*Task directions*
Using the discussion of Module:languages below, can you answer these questions?
(a) What is Module:list of languages meant for?
(b) For which programming language does one writer see that there are Lua parsers?
(c) According to the last post, what two kinds of things do many of the modules refer to?

It would help if there were a function that could output the data in a more machine readable format (tab delimited?) maybe at Module:languages/display.
Lua itself is a machine readable format isn't it? :) You may want to look at Module:list of languages, which is meant for generating human readable tables. You could use it for inspiration, at least. I do think that it should go in a private module (Module:User:Rukhabot) because it's unlikely that the module would be useful to anyone else. Not that I can foresee anyway. If someone else ends up needing it, it can always be renamed.
Yes, machine readable by Lua. And it's possible to just call eval with a local Lua instance. I see that there are Lua parsers for Python, which is good enough for me, but if you're using Perl you may have more trouble. All this doesn't matter anyway assuming the spacing on the page is consistent. Carry on.
If the format of Module:languages isn't suited to a bot, you can always write a module to convert it into a more suitable format. For example, one of the functions in such a module could generate a simple list of all languages that have the entry_name
property, and list the replacement rules along with each language, in whatever format the bot owner finds convenient to parse.
@DTLHS: Re: "it's possible to just call eval with a local Lua instance": That will work in some cases, but not in others: many of our modules refer to MW features (such as the UTF-8 support), or to other modules. I think CodeCat's suggested approach, writing a module to present the data in a tractible format, is better even for Python.

*Data provided*
gaseous InH(OtBu), name: (tert-butoxo)hydridoindium | binary-encounter-Bethe (BEB) theory on Hartree-Fock orbitals with an ωB97M-V threshold (remark: not checked against measurements) | total cross section for ionization by electron impact at 8 eV: 0.0490 Å² | total cross section for ionization by electron impact at 10 eV: 0.356 Å² | total cross section for ionization by electron impact at 12 eV: 0.789 Å² | total cross section for ionization by electron impact at 15 eV: 2.15 Å² | total cross section for ionization by electron impact at 20 eV: 5.60 Å² | total cross section for ionization by electron impact at 30 eV: 10.7 Å²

At the r2SCAN level, the (10-14) surface of ScAlO3 in R3c shows a surface energy γ of 1.80 J/m².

formula & space group & method & net moment [μB per atom] \\
\hline
MnMgF$_4$ & C2/c, No. 15 & vdW-DF2 & 0.83 \\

DFT results

Calculations on an O atom (bonded to 2 In and 1 Zn at 1.90 to 2.03 Å) in a-InGaZnO₄ (low density, 4.75 g/cc) (quenched sample no. 2, free of defects) with HSE06 on r²SCAN geometries (remark: such values missed their lab check; a learned potential made the glass) yield an oxygen-17 quadrupolar coupling C_Q of 5.66 MHz.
Compound, Space group, Method, Heat of formation [eV per atom]
IrPdCoO6, P-31c, r²SCAN+U, -0.8
ZnRh2Zr, Fm-3m, r²SCAN, -0.8
PbSb4S7, P2_1/m, r²SCAN+rVV10, -0.4
MgTiZn, P4/nmm, r²SCAN, -0.1
Ni2TaTe2Se, P2_1/m, r²SCAN+rVV10, -0.5
Al3PdMg3Si2, P-62m, r²SCAN, -0.3
Mn3I7Br, P3m1, r²SCAN+U+rVV10, -0.7
AgPdLa6, I4/mmm, r²SCAN, -0.2
Sn2Pr, Cmmm, r²SCAN, -0.7
Au2IrBa8, C2/m, r²SCAN, -0.4
In2Ni9Dy, P4/mbm, r²SCAN, -0.2
Ta2LaBa3O9, P-3m1, r²SCAN, -3.3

DFT results

TiRh4Zn3 (I4/mmm, no. 139) / DFT-r2SCAN / second-order elastic constant C11 327 GPa / second-order elastic constant C12 122 GPa / second-order elastic constant C13 162 GPa / second-order elastic constant C33 285 GPa / second-order elastic constant C44 95.6 GPa / second-order elastic constant C66 65.3 GPa
Sc3Pd2Ga4 (C2/m, no. 12) / DFT-r2SCAN / second-order elastic constant C46 -5.1 GPa
SrCo2Al5 (Immm, no. 71) / DFT-r2SCAN / second-order elastic constant C11 121 GPa / second-order elastic constant C12 39.6 GPa / second-order elastic constant C13 10.6 GPa / second-order elastic constant C22 162 GPa / second-order elastic constant C23 50.6 GPa / second-order elastic constant C33 108 GPa
olivine LiInGeO4 / DFT-r2SCAN / second-order elastic constant C11 184 GPa / second-order elastic constant C12 67.0 GPa / second-order elastic constant C13 60.6 GPa / second-order elastic constant C22 186 GPa / second-order elastic constant C23 51.3 GPa / second-order elastic constant C33 204 GPa
La4GaBiN (Cmcm, no. 63) / r²SCAN+rVV10 / second-order elastic constant C11 105 GPa / second-order elastic constant C12 45.0 GPa / second-order elastic constant C13 28.4 GPa / second-order elastic constant C22 86.8 GPa / second-order elastic constant C23 45.2 GPa / second-order elastic constant C33 105 GPa
ZrTiO4 (P1) / DFT-r2SCAN / second-order elastic constant C11 335 GPa / second-order elastic constant C12 138 GPa / second-order elastic constant C13 155 GPa / second-order elastic constant C22 291 GPa / second-order elastic constant C23 104 GPa / second-order elastic constant C33 358 GPa
C17H11NO (P-1) / r²SCAN+rVV10 / second-order elastic constant C44 9.1 GPa / second-order elastic constant C55 3.3 GPa / second-order elastic constant C66 7.4 GPa / second-order elastic constant C14 -1.9 GPa / second-order elastic constant C15 0.4 GPa / second-order elastic constant C16 -0.1 GPa
Pt5Sn (Cmmm, no. 65) / DFT-r2SCAN / second-order elastic constant C11 277 GPa / second-order elastic constant C12 211 GPa / second-order elastic constant C13 212 GPa / second-order elastic constant C22 289 GPa / second-order elastic constant C23 216 GPa / second-order elastic constant C33 285 GPa
RbY(SeO3)Cl2 (P-1, no. 2) / DFT-r2SCAN / second-order elastic constant C24 -6.3 GPa / second-order elastic constant C25 0.3 GPa / second-order elastic constant C26 1.2 GPa / second-order elastic constant C34 -0.2 GPa / second-order elastic constant C35 -2.1 GPa / second-order elastic constant C36 -0.5 GPa
FeTi3Sn2(PO4)6 (P1) / r²SCAN+U / second-order elastic constant C45 -0.1 GPa / second-order elastic constant C46 3.1 GPa / second-order elastic constant C56 3.0 GPa
CaAg2CuF6 (P21/c) / DFT-r2SCAN / second-order elastic constant C11 99.9 GPa / second-order elastic constant C12 70.9 GPa / second-order elastic constant C13 59.0 GPa / second-order elastic constant C22 107 GPa / second-order elastic constant C23 53.0 GPa / second-order elastic constant C33 84.3 GPa
C22H26F4I2N4O2 (P-1, no. 2) / r²SCAN+rVV10 / second-order elastic constant C24 2.9 GPa / second-order elastic constant C25 -1.6 GPa / second-order elastic constant C26 0.8 GPa / second-order elastic constant C34 -0.7 GPa / second-order elastic constant C35 4.6 GPa / second-order elastic constant C36 -2.0 GPa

*Answer area*
(a) Generating human readable tables.
(b) Python.
(c) MW features (such as the UTF-8 support) and other modules.